Striking how many senior LibDems who have the Tories 2nd in their seats say they are not yet seeing any Tory challenge to them on the ground
— James Forsyth (@JGForsyth) September 25, 2012
Why’ve the blues taken their foot off the gas?
Whenever anybody has talked about leadership challenges at the Brighton LD conference this week the message that you hear is that this would only happen once incumbent MPs start to panic.
Given that in the lion’s share of seats that the yellows will be defending the Tories are the main challengers you’d have expected that the blues would be working hard on the ground.
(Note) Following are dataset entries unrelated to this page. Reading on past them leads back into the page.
gaseous Ni(EtCp)(OH)⁺, doublet, cation of: (ethylcyclopentadienyl)(hydroxo)nickel by ωB97X-D3(BJ) -> shortest Ni–C bond length (central atom to ligand) 2.071 Å, maximum centre-to-ligand Ni–C distance 2.160 Å, d(Ni–O) 1.693 Å, EtCp-Ni-O angle 155 degrees
gaseous Ni(CO)3(NMe3)⁻, doublet, in loosely held pieces, anion of: tricarbonyl(trimethylamine)nickel by ωB97X-D3(BJ) -> d_min(Ni–C) 1.770 Å, d(Ni–N) 4.607 Å
gaseous Ni(CO)2(NMe3)⁺, doublet, cation of: dicarbonyl(trimethylamine)nickel by ωB97X-D3(BJ) -> shortest Ni–C bond length (central atom to ligand) 1.919 Å, maximum centre-to-ligand Ni–C distance 1.939 Å, d(Ni–N) 1.994 Å, θ(C–Ni–C) 102 deg, smallest C–Ni–N bond angle 105 deg, maximum bond angle θ(C-Ni-N) 153 deg
gaseous Ni(CH2CHCH2)2 by PBE0-D3(BJ) -> shortest Ni-C distance from centre to ligand 1.957 Å, largest central-atom-to-ligand Ni-C bond distance 1.997 Å, IAO atomic charge at the Ni center 0.78 e, Q_Bader(Ni), central atom 0.54 e
gaseous NiCpH, name: (cyclopentadienyl)hydridonickel by ωB97X-D3(BJ) -> shortest Ni–C bond length (central atom to ligand) 2.159 Å, maximum centre-to-ligand Ni–C distance 2.192 Å, central atom–ligand distance d(Ni–H) 1.542 Å, Cp–Ni–H bond angle 146 deg
gaseous Ni(CO)(CNMe)⁺, doublet, cation of: carbonyl(methyl isocyanide)nickel by ωB97X-D3(BJ) -> shortest Ni–C bond length (central atom to ligand) 1.911 Å, maximum centre-to-ligand Ni–C distance 1.938 Å, θ(C–Ni–C) 180 deg
gaseous NiCp(allyl), name: (allyl)(cyclopentadienyl)nickel by ωB97X-D3(BJ) -> shortest Ni–C bond length (central atom to ligand) 1.939 Å, maximum centre-to-ligand Ni–C distance 2.182 Å, Cp-Ni-allyl angle 175 degrees
gaseous NiCp(allyl)⁺, doublet, rearranged, cation of: (allyl)(cyclopentadienyl)nickel by ωB97X-D3(BJ) -> d_min(Ni–C) 2.126 Å
gaseous NiCp(allyl)⁻, doublet, anion of: (allyl)(cyclopentadienyl)nickel by ωB97X-D3(BJ) -> shortest Ni–C bond length (central atom to ligand) 1.965 Å, maximum centre-to-ligand Ni–C distance 2.517 Å, Cp-Ni-allyl angle 169 degrees
gaseous Ni(EtCp), name: (ethylcyclopentadienyl)nickel by ωB97X-D3(BJ) -> shortest Ni–C bond length (central atom to ligand) 2.132 Å, maximum centre-to-ligand Ni–C distance 2.164 Å
gaseous Ni(vtms)(CO)2⁻, doublet, anion of: dicarbonyl(vinyltrimethylsilane)nickel by ωB97X-D3(BJ) -> shortest Ni–C bond length (central atom to ligand) 1.769 Å, maximum centre-to-ligand Ni–C distance 2.021 Å, θ(C–Ni–C) 116 deg, smallest C-Ni-vtms angle 122 degrees, largest C-Ni-vtms angle 123 degrees
gaseous Ni(CO)2(OH2)⁺, doublet, cation of: aquadicarbonylnickel by ωB97X-D3(BJ) -> shortest Ni–C bond length (central atom to ligand) 1.920 Å, maximum centre-to-ligand Ni–C distance 1.933 Å, central atom–ligand distance d(Ni–O) 1.991 Å, θ(C–Ni–C) 102 deg, smallest C–Ni–O bond angle 117 deg, maximum bond angle θ(C-Ni-O) 141 deg
gaseous Ni(EtCp)H, name: (ethylcyclopentadienyl)hydridonickel by ωB97X-D3(BJ) -> shortest Ni–C bond length (central atom to ligand) 2.163 Å, maximum centre-to-ligand Ni–C distance 2.196 Å, central atom–ligand distance d(Ni–H) 1.540 Å, EtCp-Ni-H angle 145 degrees
gaseous Ni(MeCp)H, name: hydrido(methylcyclopentadienyl)nickel by ωB97X-D3(BJ) -> shortest Ni–C bond length (central atom to ligand) 2.164 Å, maximum centre-to-ligand Ni–C distance 2.198 Å, central atom–ligand distance d(Ni–H) 1.540 Å, H-Ni-MeCp angle 145 degrees
gaseous Ni(CO)2(NH3)⁺, doublet, cation of: amminedicarbonylnickel by ωB97X-D3(BJ) -> shortest Ni–C bond length (central atom to ligand) 1.917 Å, maximum centre-to-ligand Ni–C distance 1.939 Å, d(Ni–N) 2.017 Å, θ(C–Ni–C) 101 deg, smallest C–Ni–N bond angle 108 deg, maximum bond angle θ(C-Ni-N) 151 deg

That doesn’t seem to be happening according to the Tweet above from James Forsyth, political editor of the Spectator in which he suggests that the blue team is not being very active in the LD held seats where they need to do well at the general election.
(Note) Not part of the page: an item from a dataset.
First-principles data

r²SCAN+SOC run on BaNbP₂O₈ in P-3m1, Si(P) defect, site fraction 1/6 finished: mean density of states in a window of roughly ±0.4 eV centred on E_F = 0.336 states/eV per atom
DFT (PBEsol) run on Ru₃Pt in P6₃/mmc, Ag(Ru) defect, site fraction 1/18 finished: mean density of states in a window of roughly ±0.4 eV centred on E_F = 1.088 states/eV per atom
DFT (PBEsol) run on Zr4V3Fe3W2 in R-3m finished: mean density of states in a window of roughly ±0.4 eV centred on E_F = 1.190 states/eV per atom, DOS spin polarization near E_F = -7.57 %, max. atomic spin moment m_s = 0.914 μB
SOGGA run on Ba₄LaO₅ in I4 finished: mean density of states in a window of roughly ±0.4 eV centred on E_F = 0.212 states/eV per atom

I’ve made my own inquiries in three or four of the constituencies and got a similar message to James.
Maybe it is all “below the radar” with phone contact but there is not the level of literature going out or much face to face contact with voters.
A big reason has been the prolonged boundary change process which is not going to happen. It was only a couple of weeks ago that Tory chairman, Grant Shapps, faced up to reality and ordered that the process of candidate selection should begin on the basis of the 2010 boundaries.
It’s much harder to campaign between general elections when you don’t know who your candidate will be and you are facing a well-known LD incumbent.
We are now moving into the second half of this parliament and you would expect to be seeing a ratcheting up of campaigning in the 30-40 Lib Dem seats where the Tories are in second place.
Whatever Lib Dem incumbents who face Tory challengers are not as jumpy about hanging on as the opinion polls might suggest and that I believe is helping Nick Clegg’s position.